Thursday
03 June 2004, 20:38 Makka Time, 17:38 GMT
Enron traders caught on tape
allegedly manipulating crisis
New evidence suggests the collapsed energy corporation Enron
manipulated electricity prices to exploit the 2001 energy crisis in
California.
Enron rigged electricity prices to its own advantage
during California's energy crisis, according to tapes aired by CBS
News on Tuesday.
The tapes have national significance, as Enron chief
executive Ken Lay is a friend of President George W Bush, who said
during the crisis that he would not cap California's rocketing energy
prices.
The recording, obtained from the US Justice
Department, are of Enron employees apparently scheming to shut down
power plants as California's electricity prices went sky-high.
"If you took down the steamer, how long would it
take to get it back up?" Enron worker said on the recording played by
CBS.
"Oh, it' s not something you want to just be turning
on and off every hour.
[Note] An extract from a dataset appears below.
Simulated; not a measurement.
{"formula": "CaAl2Si3O10", "space_group": "Cc", "property": "refractive index and optical absorption", "method": {"name": "r²SCAN by independent particles, moved to HSE06's gap, without excitons, local fields, phonons or spin–orbit coupling", "program": "dft", "known_error": "In our tests on 54 crystals with direct gaps over 1.2 eV, it missed the refractive index measured below the gap by 3% on average, while Abbe numbers were about a quarter too high, and absorption near the edge was often only half the measured."}, "notes": ["The onsets share the error of HSE06's gap. In our tests on 19 crystals other than halides to which it gave over 6 eV, HSE06 missed the measured gap, mostly an edge of absorption, by 0.65 eV on average, and was usually too narrow.", "The remaining notes are on the crystal's structure and ground state.", "The gap in r²SCAN is typically 20 to 30% too narrow, by our tests."], "structure": {"cell": {"a": 6.537, "b": 16.21, "c": 8.981, "beta": 106.39}, "sites": [["Ca", "4a", 0, 0.1147, 0], ["Al", "4a", 0.0192, 0.4001, 0.3693], ["Al", "4a", 0.371, 0.151, 0.4375], ["Si", "4a", 0.0735, 0.1129, 0.6615], ["Si", "4a", 0.191, 0.4884, 0.1134], ["Si", "4a", 0.1971, 0.2657, 0.1932], ["O", "4a", 0.028, 0.4359, 0.981], ["O", "4a", 0.0323, 0.2621, 0.0202], ["O", "4a", 0.1007, 0.3037, 0.3236], ["O", "4a", 0.1616, 0.4146, 0.5656], ["O", "4a", 0.1775, 0.1408, 0.5326], ["O", "4a", 0.1761, 0.463, 0.2827], ["O", "4a", 0.2411, 0.0949, 0.8323], ["O", "4a", 0.2567, 0.1691, 0.2361], ["O", "4a", 0.4097, 0.3203, 0.1995], ["O", "4a", 0.4429, 0.4744, 0.1106]], "relaxed_in": "r²SCAN", "starting_structure": "a calculated one from the Open Quantum Materials Database"}, "values": {"refractive_index_at_long_wavelengths": 1.52, "electronic_permittivity": 2.3, "refractive_index_at_589_nm": 1.53, "birefringence_at_long_wavelengths": 0.008, "birefringence_at_589_nm": 0.008, "abbe_number": 74, "onset_of_direct_absorption_at_1_per_μm_eV": 7.19, "onset_above_band_gap_eV": 0.7, "onset_of_direct_absorption_at_10_per_μm_eV": 8.36, "direct_absorption_at_589_nm_per_μm": 0, "efficiency_of_an_ideal_solar_cell_0.5_μm_thick_by_direct_absorption_percent": 0.0}, "measured": ["Measured on CaSi3Al2O10 (dehydrated scolecite): refractive index 1.541 (at 589 nm, middle principal value, scolecite after loss of all water)."], "ground_state": {"method": "r²SCAN", "program": "dft", "energy_above_hull_meV_per_atom": 83, "magnetic_order": "none"}, "notes_on_the_results": {"notes": ["Every transition is moved up by 1.11 eV, which makes the least direct gap 6.51 eV, as in HSE06. That is also its band gap, to within 0.02 eV.", "The transition across r²SCAN's least direct gap, at Γ, is weak: its Kane energy 2|p|²/m is 0.12 eV, as a mean over polarisations. The first transition at that point whose mean Kane energy is 1 eV or more lies 1.78 eV higher.", "Direct absorption that is under 1 per μm, but can still matter in a thick piece, begins at the least direct gap of 6.51 eV.", "Some polarisation reaches 1 per μm at 7.13 eV, and at 7.63 eV all of them do, a spread of 0.51 eV. The first polarisation lies along b and the last at 16° from a, 90° apart.", "Up to 14 eV, the mean ε₂, smoothed by 0.1 eV, has a peak of 2.3 at 12.0 eV."]}, "run_times": {"this_property": ["HSE06 single point with band energies (32 atoms, 12 k-points, bands at 4 k-points): 30 s on 16 vCPUs (AMD EPYC).", "r²SCAN single point with independent-particle optics (32 atoms, 45 k-points, 195 bands, k·p interpolation between the k-points): 47 s on 16 vCPUs (AMD EPYC).", "r²SCAN single point with independent-particle optics (32 atoms, 45 k-points, 1 k-point for the optics, 71 empty bands): 16 s on 16 vCPUs (AMD EPYC).", "Together these used 25 vCPU-minutes."]}}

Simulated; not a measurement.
{"subject": "a clean grain boundary", "material": "Ta (bcc)", "boundary": "Σ51 (1 1 10)[1-10] symmetric tilt boundary", "method": "Plane-wave PAW DFT in our DFT code, at 0 K, without vibrations or spin–orbit coupling. The cell is a periodic bicrystal of 82 atoms, with two equivalent boundaries about 13 Å apart. r²SCAN relaxed its atoms (to 0.01 eV/Å, from a shaken start in place of the program's test for saddles) and its third vector, with the other two held at r²SCAN's bulk lattice. The boundary's energy is the bicrystal's excess over the perfect crystal, on the same k-points in the plane. The work of separation is the energy to part one boundary into two faces in the same repeat, so it has no plastic work and no larger reconstruction. The faces are as the cut leaves them, and may keep part of the boundary. r²SCAN relaxed the faces on a coarser mesh, and their energy is on the bicrystal's. The values in PBEsol and RPBE are single points on r²SCAN's structures, scaled evenly to each method's own bulk volume. The bicrystal's mesh has 60 k-points, a Gaussian smearing of 0.15 eV is extrapolated to none, and the smooth cutoff's middle is 450 eV in r²SCAN, 450 eV in PBEsol and 450 eV in RPBE. The search for lower electronic states was on for these energies.", "search": "Potentials only proposed the structures. 3,412 trials, many with annealing, varied the grains' slide and the boundary's number of atoms, in repeats of up to 2 coincidence cells. Most ran on the learned potential NEP89, and the learned potential PET-MAD ranked the best. The first two searches, which were independent, ended on the same energy. r²SCAN relaxed 5 candidates, and this is the lowest that ended soundly, or the simplest within 0.003 J/m² plus 0.7% of it. The cut is the weakest that the potential found among 73 flat and wavy ones, with the two weakest compared in r²SCAN.", "lab_check": "This sort missed its lab check, of clean boundaries in metals. The median of three of our higher-energy boundaries stood for a polycrystal. The energies were measured hot, and ours are at 0 K. Works of separation are unchecked.", "our_tests": "These are of samples from all our crystals. Of 62 boundaries searched again, about three times as long and from other seeds, 4 fell by 3 to 5% in energy and no other by over 1%. In 30, grains 1.7 times as thick changed the energy by 1.3% on average (at most 6.5%), and the excess volume by 0.03 Å (10% of its mean). In 11 others, chosen for their strained grains, grains 1.8 times as thick raised r²SCAN's energy by 2 to 15%. Relaxing 13 again, with no symmetry and the program's own tolerances and test for saddles, left 12 within 0.5%, while one grain of the other transformed. On six, VASP's r²SCAN was within 3% of our DFT code's in the work of separation, and in the energy within 4%, or 0.003 J/m² for a twin of 0.02.", "geometry": {"relation": "The upper grain is the lower one turned by 180° about the boundary's normal.", "disorientation_deg": 16.1, "lower_grain's_directions": {"x": "[1-10]", "y": "[55-1]"}, "r²SCAN_lattice_constants_A": [3.305, 3.305, 3.305], "in_series": ["symmetric tilt about [1-10], at 16.1° (the tilt angle, which is 0° on (001))"]}, "boundary_energy_J_m2": {"r²SCAN": 1.097, "PBEsol": 1.131, "RPBE": 1.036}, "work_of_separation_J_m2": {"r²SCAN": 4.55, "PBEsol": 4.7, "RPBE": 3.89}, "agreement": "The methods agree on the sign of the boundary's energy, and span 9% of r²SCAN's value. The methods agree on the sign of the work of separation, and span 18% of r²SCAN's value.", "r²SCAN_plain_faces": {"about": "r²SCAN relaxed the perfect crystal's slab, 14 Å thick or more and in its smallest repeat, at the flat cut on this plane that the potential found weakest. Where the grains' planes differ, it's the mean of their two slabs. The work to those faces is the work of that cleaving less the boundary's energy.", "work_of_cleaving_the_perfect_crystal_J_m2": 5.64, "work_of_separation_to_those_faces_J_m2": 4.54}, "r²SCAN_form": {"about": "A bond joins atoms within 3.99 Å. An atom is disturbed if its nearest shells, of twelve or more atoms, lie, as a root mean square, over a tenth of the shortest bond from their places in either grain. A hole's radius is the distance from its middle to the nearest nucleus. Counts are for one boundary.", "excess_volume_A3_per_A2": 0.06, "repeat_in_coincidence_cells": 1, "repeat's_area_A2": 55.2, "the_boundary's_plane_is": "no mirror or glide plane", "disturbed_atoms_per_nm2": 30.8, "net_bonds_missing_per_nm2": 0.0, "bonds_cut_in_separation_per_nm2": 59.8, "shortest_distances_A": {"bicrystal": {"Ta–Ta": 2.59}, "bulk": {"Ta–Ta": 2.86}}, "roomiest_hole's_radius_A": {"bicrystal": 2.06, "bulk": 1.85}}, "r²SCAN_sites": {"about": "The 12 most disturbed of the boundary's unlike sites, and then the bulk's.", "columns": ["element", "height_over_the_boundary_A", "in_each_repeat", "bonds", "shortest_bond_A", "mean_bond_A", "voronoi_volume_A3", "bader_charge_e"], "rows": [["Ta", 0.0, 1, 12, 2.6, 2.93, 17.0, -0.17], ["Ta", 0.77, 2, 13, 2.59, 3.03, 17.6, -0.13], ["Ta", 0.0, 1, 14, 2.78, 3.12, 19.3, 0.03], ["Ta", 0.91, 2, 15, 2.72, 3.16, 18.9, 0.06], ["Ta", 1.5, 2, 14, 2.6, 3.07, 17.6, -0.08], ["Ta", 1.8, 2, 15, 2.78, 3.17, 19.0, 0.02], ["Ta", 0.0, 1, 14, 2.75, 3.05, 18.0, 0.05], ["Ta", 2.33, 2, 14, 2.61, 3.07, 18.1, 0.0], ["Ta", 2.65, 2, 14, 2.73, 3.09, 18.4, -0.01], ["Ta", 3.05, 2, 14, 2.68, 3.05, 17.9, 0.03], ["Ta", 1.69, 2, 14, 2.75, 3.05, 18.0, 0.01], ["Ta", 3.56, 2, 14, 2.79, 3.08, 18.3, 0.01], ["Ta", "bulk", null, 14, 2.86, 3.05, 18.0, 0.0]]}, "r²SCAN_other_forms": [{"repeat_in_coincidence_cells": 1, "boundary_energy_J_m2": 1.14, "excess_volume_A3_per_A2": 0.04}, {"repeat_in_coincidence_cells": 1, "boundary_energy_J_m2": 1.159, "excess_volume_A3_per_A2": 0.11}], "r²SCAN_structure": {"about": "The relaxed bicrystal, in Cartesian Å. One boundary lies at z = 13.48, and the other at about 0.", "cell": [[4.674, 0.0, 0.0], [0.0, 11.801, 0.0], [0.0, 0.0, 26.957]], "atoms": ["Ta 3.51 7.80 0.00", "Ta 1.17 5.54 0.00", "Ta 3.51 3.27 0.00", "Ta 0.13 10.28 0.77", "Ta 2.50 0.73 0.91", "Ta 0.95 3.12 1.50", "Ta 3.34 5.46 1.69", "Ta 0.94 7.73 1.80", "Ta 2.73 10.03 2.33", "Ta 0.39 0.57 2.65", "Ta 3.12 2.88 3.05", "Ta 0.87 5.26 3.33", "Ta 3.14 7.52 3.56", "Ta 0.56 9.81 3.93", "Ta 2.87 0.35 4.30", "Ta 0.70 2.66 4.64", "Ta 3.11 5.01 4.95", "Ta 0.74 7.29 5.24", "Ta 2.98 9.59 5.56", "Ta 0.61 0.12 5.93", "Ta 3.01 2.43 6.27", "Ta 0.73 4.76 6.59", "Ta 3.06 7.04 6.89", "Ta 0.67 9.37 7.21", "Ta 2.94 11.69 7.55", "Ta 0.64 2.21 7.92", "Ta 3.08 4.51 8.24", "Ta 0.77 6.79 8.53", "Ta 3.04 9.14 8.84", "Ta 0.53 11.46 9.18", "Ta 2.90 1.99 9.55", "Ta 0.80 4.28 9.92", "Ta 3.21 6.54 10.15", "Ta 0.78 8.92 10.43", "Ta 2.73 11.23 10.83", "Ta 0.39 1.77 11.15", "Ta 3.28 4.07 11.68", "Ta 1.01 6.34 11.79", "Ta 3.29 8.68 11.98", "Ta 0.16 11.07 12.57", "Ta 2.46 1.52 12.71", "Ta 1.17 4.00 13.48", "Ta 3.51 6.26 13.48", "Ta 1.17 8.53 13.48", "Ta 4.55 1.52 14.24", "Ta 2.18 11.07 14.39", "Ta 3.72 8.68 14.98", "Ta 1.33 6.34 15.17", "Ta 3.73 4.07 15.28", "Ta 1.95 1.77 15.80", "Ta 4.28 11.23 16.13", "Ta 1.56 8.92 16.53", "Ta 3.80 6.54 16.81", "Ta 1.54 4.28 17.04", "Ta 4.11 1.99 17.41", "Ta 1.80 11.46 17.78", "Ta 3.97 9.14 18.12", "Ta 1.57 6.79 18.43", "Ta 3.93 4.51 18.72", "Ta 1.70 2.21 19.04", "Ta 4.07 11.69 19.40", "Ta 1.67 9.37 19.75", "Ta 3.95 7.04 20.07", "Ta 1.61 4.76 20.37", "Ta 4.00 2.43 20.68", "Ta 1.73 0.12 21.03", "Ta 4.03 9.59 21.39", "Ta 1.60 7.29 21.72", "Ta 3.91 5.01 22.00", "Ta 1.63 2.66 22.31", "Ta 4.14 0.35 22.66", "Ta 1.77 9.81 23.03", "Ta 3.87 7.52 23.40", "Ta 1.46 5.26 23.63", "Ta 3.90 2.88 23.91", "Ta 1.94 0.57 24.31", "Ta 4.28 10.03 24.63", "Ta 1.39 7.73 25.16", "Ta 3.67 5.46 25.27", "Ta 1.39 3.12 25.46", "Ta 4.51 0.73 26.04", "Ta 2.21 10.28 26.19"]}, "notes_on_the_results": {"doubts": ["In r²SCAN the cleaved cell is spin-polarised."]}, "run_times": ["search for the boundary's low forms, on the learned potential NEP89 (in LAMMPS) and the learned potential PET-MAD, 2 runs: 343 to 735 s each on 16 vCPUs (AMD EPYC, Intel Xeon).", "r²SCAN relaxation of the bulk, in our DFT code (1 atoms): 16 s on 16 vCPUs (AMD EPYC).", "r²SCAN relaxation of one form of the boundary, with single points of it and of the perfect crystal, in our DFT code, 3 runs (74 to 82 atoms): 388 to 592 s each on 16 vCPUs (AMD EPYC, Intel Xeon).", "r²SCAN relaxation of one form of the boundary, with single points of it and of the perfect crystal, in our DFT code (150 atoms): 1,021 s on 32 vCPUs (AMD EPYC).", "r²SCAN relaxation of one form of the boundary, with single points of it and of the perfect crystal, in our DFT code (74 atoms): 23 s on one H100.", "r²SCAN single points of the bicrystal and the perfect crystal, in our DFT code, 3 runs (74 to 82 atoms): 92 to 95 s each on one H100.", "search for the weakest cut, on the learned potential PET-MAD (82 atoms): 39 s on 16 vCPUs (Intel Xeon).", "r²SCAN relaxation and single point of the cleaved cell, in our DFT code, 3 runs (43 to 82 atoms): 65 to 168 s each on one H100.", "PBEsol relaxation of the bulk, in our DFT code (1 atoms): 15 s on 16 vCPUs (AMD EPYC).", "PBEsol single points of the bicrystal and the perfect crystal, in our DFT code (82 atoms): 63 s on one H100.", "PBEsol single point of the cleaved cell, in our DFT code (82 atoms): 45 s on one H100.", "RPBE relaxation of the bulk, in our DFT code (1 atoms): 19 s on 16 vCPUs (AMD EPYC).", "RPBE single points of the bicrystal and the perfect crystal, in our DFT code (82 atoms): 53 s on one H100.", "RPBE single point of the cleaved cell, in our DFT code (82 atoms): 42 s on one H100.", "search for the perfect crystal's weakest flat cut, on the learned potential PET-MAD (43 atoms): 27 s on 8 vCPUs (Intel Xeon)."]}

Let's put it that way," another says.
"Well, why don't you just go ahead and shut her
down?"
CBS said a public utility in Snohomish, Washington,
near Seattle had obtained the tapes from the Justice Department.
Recovering losses
"This is the evidence we've all been waiting for.
This proves they manipulated the market," a utility spokesman told
CBS.
The utility is one of thousands of people and businesses who would
like to get their money back.
"This is the evidence we've all been
waiting for. This proves they manipulated the market"
CBS spokesman
"They're [expletive] taking all the money back from you guys?
All the money you guys stole from those poor grandmothers in
California?" asks an Enron trader on the tapes.
"Yeah, grandma Millie, man," said another. "Yeah, now she wants her
[expletive] money back for all the power you've charged ...
for [expletive] 250 dollars a megawatt-hour."
CBS also reported that the tapes appear to tie Lay and Jeffrey
Skilling to schemes that fuelled the crisis.
Enron workers on the tapes spoke of Lay's access to Bush as the
president named his cabinet in 2001. "Ken Lay's going to be Secretary
of Energy," one Enron worker said.
CBS said that the Justice Department and Enron
fought to prevent release of the tapes. Enron lawyers told the network
that the only thing the tapes prove is "that people at Enron sometimes
talked like Barnacle Bill the Sailor."